Influence of pH on precipitate crystallite sizes?

Question

It's normally assumed that a higher pH of solution would slow nucleation rates and hence lead to larger crystal formation. I've found literature that it is due to solid-liquid inter-facial tension. Which is a concept that I do not fully understand.

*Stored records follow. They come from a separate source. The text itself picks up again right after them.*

Predictions of a model fitted to DFT for known or invented materials (not calculations):

crystal; symmetry; method; shear modulus G [GPa]
orthorhombic AlPd₃Ti; Cmcm; ML-r²SCAN; 45.8
cubic Sc₂MnO₄; Fd3̄m; ML-r2SCAN+rVV10; 66
monoclinic MoMgCa₂O₆; P2₁/c; ML-r2SCAN+U; 86
Mg3Zn19Cu3Os4Pt6; P4/mmm; ML-r²SCAN; 60
tetragonal Li₆NaFrSi₈O₂₀; I4̄2m; ML-r2SCAN+rVV10; 30.3
trigonal Ti₅Al₂N₈H₂; P3̄m1; ML-r²SCAN; 89
rhombohedral K₂SnSe₂O₈; R3̄m; ML-r²SCAN; 21.0
trigonal Sc₃Te₇Au₇Se₁₀S; P3m1; ML-r2SCAN+rVV10; 13.8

In my experiments, higher pH solutions led to the formation of smaller crystallites. I can't make sense of why its contradicting the literature. Here are the images from my experiments:

My samples are precipitates produced from mixing aqueous $\ce{CaCl2}$ +$\ce{MgCl2}$ and $\ce{Na2CO3}$ solutions. The elevated pH images were produced through the addition $\ce{NaOH}$ to the previously mentioned mixture.

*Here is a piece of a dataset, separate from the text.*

Values estimated by a neural network for known or invented materials.

At the ML-DFT-r2SCAN level, KH2AsO4 (space group P-43m, No. 215) shows an electron effective mass of 0.54 electron masses.
According to ML-HSE06 + SOC, GaSb/In0.8125Al0.1875As on In0.25Al0.75As(001) (remark: this method failed a lab check) has a hole barrier from the first layer into the second of 0.92 eV.
At the ML-DFT-HSE06 level, the (112) facet of radium vanadium oxide Ra3V2O7 (space group I4/mmm, No. 139) (from the bulk band edges) shows an ionization energy of 4.21 eV.
According to ML-r2SCAN+rVV10, the (0001) facet of potassium cerium protactinium sulfide K3Ce3PaS8 (space group R-3m, No. 166) has a surface energy of 0.47 J/m².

If you have any comments or ideas, it would be greatly appreciated. I am a engineering student who is trying his hand at inorganic chemistry.

Thanks in advance.

Answer 1

At low pHs there is little "free" $\ce{CO3^{2-}}$ to precipitate the $\ce{Mg^{2+}}$ and $\ce{Ca^{2+}}$ cations. Most of the carbonate species are dissolved $\ce{CO2}$, $\ce{H2CO3}$ and $\ce{HCO3-}$. Thus the precipitate forms slowly and you get relatively large crystals.

At high pHs there is a lot "free" $\ce{CO3^{2-}}$ to precipitate the $\ce{Mg^{2+}}$ and $\ce{Ca^{2+}}$ cations. Thus the precipitate forms relatively rapidly and you get relatively small crystals.

I have no idea what literature would lead you to believe otherwise.

Answer 2

Aside of influence on the crystallization rate, you have also consider the direct chemical influence.

The sodium carbonate hydrolyzes in not enough alkaline solutions. $$\ce{Na2CO3 + H2O <=> NaHCO3 + NaOH}$$

Precipitation of carbonate is interfered by solubility of Bicarbonates. $$\ce{CaCO3 v + H2O + HCO3- <=> Ca(HCO3)2 + OH-} $$

Addition of the hydroxide affects both processes. It shifts the equilibrium towards precipitation and also speeds up the precipitation.

The same for magnesium.

For magnesium, there is possibility of a side reaction of precipitation the insoluble hydroxide. But lower carbonate solubility will probably overrule this.

$$\ce{MgCl2 + 2 NaOH -> Mg(OH)2 v + 2 NaCl}$$